_Exercise passage_
It might be good case for LINQ power:
var input = "March 03 2014 abcd March 03 2014 def March 03 2014 abcd March 04 2014 xyz March 04 2014 xyz";
var format = "MMMM dd yyyy";
var results = input.Split(' ')
.Select((v, i) => new { v, i })
.GroupBy(x => x.i / 4, x => x.v, (k, g) => g.ToList())
.Select(g => new
{
Date = DateTime.ParseExact(String.Join(" ", g.Take(3)), format, CultureInfo.InvariantCulture),
Event = g[3]
})
.GroupBy(x => x)
.Where(g => g.Count() > 1)
.Select(g => new
{
Item = g.Key,
Count = g.Count()
});
foreach (var i in results)
Console.WriteLine("{0} {1} {2}", i.Item.Date.ToString(format), i.Item.Event, i.Count.ToString());
Prints exactly what you need.

Going by your original description of the problem and sample data, this code will probably work with some tweaks. You could probably do it using some of the LINQ libraries as well.
List<String> outputStringList = new List<string>();
IEnumerable<String> stringEnumerable = System.IO.File.ReadLines(#"c:\tmp\test.txt");
System.Collections.Generic.HashSet<String> uniqueHashSet = new System.Collections.Generic.HashSet<String>();
foreach (String line in stringEnumerable) { uniqueHashSet.Add(line); }
foreach (String output in uniqueHashSet)

_Problem requirements_
In the thread on LINQ code, which variable names come directly after the keyword "var"? List all of them in order of appearance.

_Data to examine_

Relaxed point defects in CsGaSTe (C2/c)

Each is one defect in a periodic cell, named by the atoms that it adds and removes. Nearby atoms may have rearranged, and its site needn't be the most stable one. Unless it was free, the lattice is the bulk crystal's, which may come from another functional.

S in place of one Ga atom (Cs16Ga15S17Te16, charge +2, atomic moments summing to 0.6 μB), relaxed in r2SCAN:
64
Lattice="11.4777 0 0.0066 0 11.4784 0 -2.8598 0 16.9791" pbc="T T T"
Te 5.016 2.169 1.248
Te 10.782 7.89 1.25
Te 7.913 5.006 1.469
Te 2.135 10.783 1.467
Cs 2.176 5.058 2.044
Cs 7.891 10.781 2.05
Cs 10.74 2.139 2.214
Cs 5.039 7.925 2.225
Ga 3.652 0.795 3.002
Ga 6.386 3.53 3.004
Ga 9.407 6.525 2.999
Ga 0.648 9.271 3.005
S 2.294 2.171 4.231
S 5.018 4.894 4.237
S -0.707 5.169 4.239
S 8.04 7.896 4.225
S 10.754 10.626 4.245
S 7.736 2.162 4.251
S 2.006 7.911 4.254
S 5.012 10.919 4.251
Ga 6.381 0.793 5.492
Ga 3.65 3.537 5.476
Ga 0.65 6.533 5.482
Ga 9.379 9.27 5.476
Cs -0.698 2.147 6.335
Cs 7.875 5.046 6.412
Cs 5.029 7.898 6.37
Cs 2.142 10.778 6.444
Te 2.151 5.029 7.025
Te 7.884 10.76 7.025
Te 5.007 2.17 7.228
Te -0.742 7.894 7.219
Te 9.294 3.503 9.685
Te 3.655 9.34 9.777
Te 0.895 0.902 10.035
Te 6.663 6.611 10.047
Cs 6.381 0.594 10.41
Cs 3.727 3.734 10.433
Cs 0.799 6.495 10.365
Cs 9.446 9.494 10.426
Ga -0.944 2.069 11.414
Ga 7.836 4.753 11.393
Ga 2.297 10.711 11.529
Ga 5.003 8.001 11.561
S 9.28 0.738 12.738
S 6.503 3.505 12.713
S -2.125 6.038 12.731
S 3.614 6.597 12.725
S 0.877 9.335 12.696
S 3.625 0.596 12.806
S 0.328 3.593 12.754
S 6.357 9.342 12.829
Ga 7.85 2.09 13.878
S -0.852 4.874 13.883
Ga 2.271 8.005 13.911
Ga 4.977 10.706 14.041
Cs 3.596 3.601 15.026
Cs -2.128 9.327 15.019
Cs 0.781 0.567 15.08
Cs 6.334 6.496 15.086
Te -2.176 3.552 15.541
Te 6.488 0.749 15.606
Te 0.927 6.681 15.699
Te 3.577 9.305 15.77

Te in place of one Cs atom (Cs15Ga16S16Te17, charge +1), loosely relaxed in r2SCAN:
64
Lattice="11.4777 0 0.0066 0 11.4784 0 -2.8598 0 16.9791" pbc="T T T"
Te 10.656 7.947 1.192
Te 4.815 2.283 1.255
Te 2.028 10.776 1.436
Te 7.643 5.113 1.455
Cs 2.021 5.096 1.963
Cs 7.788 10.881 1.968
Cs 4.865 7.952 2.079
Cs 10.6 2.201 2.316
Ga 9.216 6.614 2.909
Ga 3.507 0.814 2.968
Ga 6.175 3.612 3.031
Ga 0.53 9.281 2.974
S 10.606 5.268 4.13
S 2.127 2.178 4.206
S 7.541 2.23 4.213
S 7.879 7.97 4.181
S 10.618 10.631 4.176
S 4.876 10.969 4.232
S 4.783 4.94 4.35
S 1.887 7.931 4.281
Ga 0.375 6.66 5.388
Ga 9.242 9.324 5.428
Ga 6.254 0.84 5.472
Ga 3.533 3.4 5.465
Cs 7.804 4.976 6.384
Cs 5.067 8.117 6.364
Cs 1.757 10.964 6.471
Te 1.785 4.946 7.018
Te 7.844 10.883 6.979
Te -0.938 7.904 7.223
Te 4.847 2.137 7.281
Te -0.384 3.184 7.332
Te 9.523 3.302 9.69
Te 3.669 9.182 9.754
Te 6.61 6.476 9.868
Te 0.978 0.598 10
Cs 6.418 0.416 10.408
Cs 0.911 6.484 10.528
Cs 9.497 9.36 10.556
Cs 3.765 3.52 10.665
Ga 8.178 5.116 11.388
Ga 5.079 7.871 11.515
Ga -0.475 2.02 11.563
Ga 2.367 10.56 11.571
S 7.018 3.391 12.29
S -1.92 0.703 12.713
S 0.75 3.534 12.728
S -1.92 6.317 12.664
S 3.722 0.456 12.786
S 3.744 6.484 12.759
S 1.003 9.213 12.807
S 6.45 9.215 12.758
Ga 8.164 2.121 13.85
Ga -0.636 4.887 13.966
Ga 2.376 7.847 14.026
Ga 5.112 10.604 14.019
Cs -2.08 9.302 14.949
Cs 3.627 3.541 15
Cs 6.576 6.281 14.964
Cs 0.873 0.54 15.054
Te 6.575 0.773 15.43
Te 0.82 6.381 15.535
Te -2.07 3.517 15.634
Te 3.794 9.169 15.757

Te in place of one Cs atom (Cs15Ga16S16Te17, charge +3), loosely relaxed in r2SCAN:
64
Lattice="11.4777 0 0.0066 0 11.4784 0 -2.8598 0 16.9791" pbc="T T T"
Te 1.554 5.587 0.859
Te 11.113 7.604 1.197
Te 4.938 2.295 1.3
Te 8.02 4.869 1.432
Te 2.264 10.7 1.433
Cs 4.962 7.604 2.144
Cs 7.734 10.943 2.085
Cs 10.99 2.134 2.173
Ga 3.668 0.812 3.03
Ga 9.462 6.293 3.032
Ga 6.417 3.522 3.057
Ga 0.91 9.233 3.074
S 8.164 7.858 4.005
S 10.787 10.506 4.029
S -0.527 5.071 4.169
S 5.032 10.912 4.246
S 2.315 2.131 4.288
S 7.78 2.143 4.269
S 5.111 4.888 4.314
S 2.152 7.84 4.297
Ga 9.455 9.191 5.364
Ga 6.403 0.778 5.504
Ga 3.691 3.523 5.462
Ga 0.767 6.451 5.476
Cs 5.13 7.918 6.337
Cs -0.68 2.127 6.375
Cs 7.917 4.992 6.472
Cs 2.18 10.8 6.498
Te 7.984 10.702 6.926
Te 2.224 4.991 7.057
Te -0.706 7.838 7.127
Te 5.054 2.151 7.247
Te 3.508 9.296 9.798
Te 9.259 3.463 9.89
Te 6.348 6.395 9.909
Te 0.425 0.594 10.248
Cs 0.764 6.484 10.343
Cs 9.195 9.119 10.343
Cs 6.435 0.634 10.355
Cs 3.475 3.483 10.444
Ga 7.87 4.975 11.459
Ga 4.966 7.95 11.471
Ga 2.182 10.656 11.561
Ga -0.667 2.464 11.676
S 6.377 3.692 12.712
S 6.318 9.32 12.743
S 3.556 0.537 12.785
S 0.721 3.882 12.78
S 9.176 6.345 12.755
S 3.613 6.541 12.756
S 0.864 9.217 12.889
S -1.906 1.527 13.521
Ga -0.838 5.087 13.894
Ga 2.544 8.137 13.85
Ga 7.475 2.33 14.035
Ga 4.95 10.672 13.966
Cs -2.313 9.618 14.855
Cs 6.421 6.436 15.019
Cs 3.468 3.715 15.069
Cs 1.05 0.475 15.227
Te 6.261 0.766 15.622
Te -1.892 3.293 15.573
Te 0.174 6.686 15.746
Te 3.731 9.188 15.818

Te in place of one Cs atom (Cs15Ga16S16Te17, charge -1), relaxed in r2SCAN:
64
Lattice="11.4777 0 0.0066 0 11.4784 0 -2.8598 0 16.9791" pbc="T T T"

_Written answer_
- input
- format
- results
- i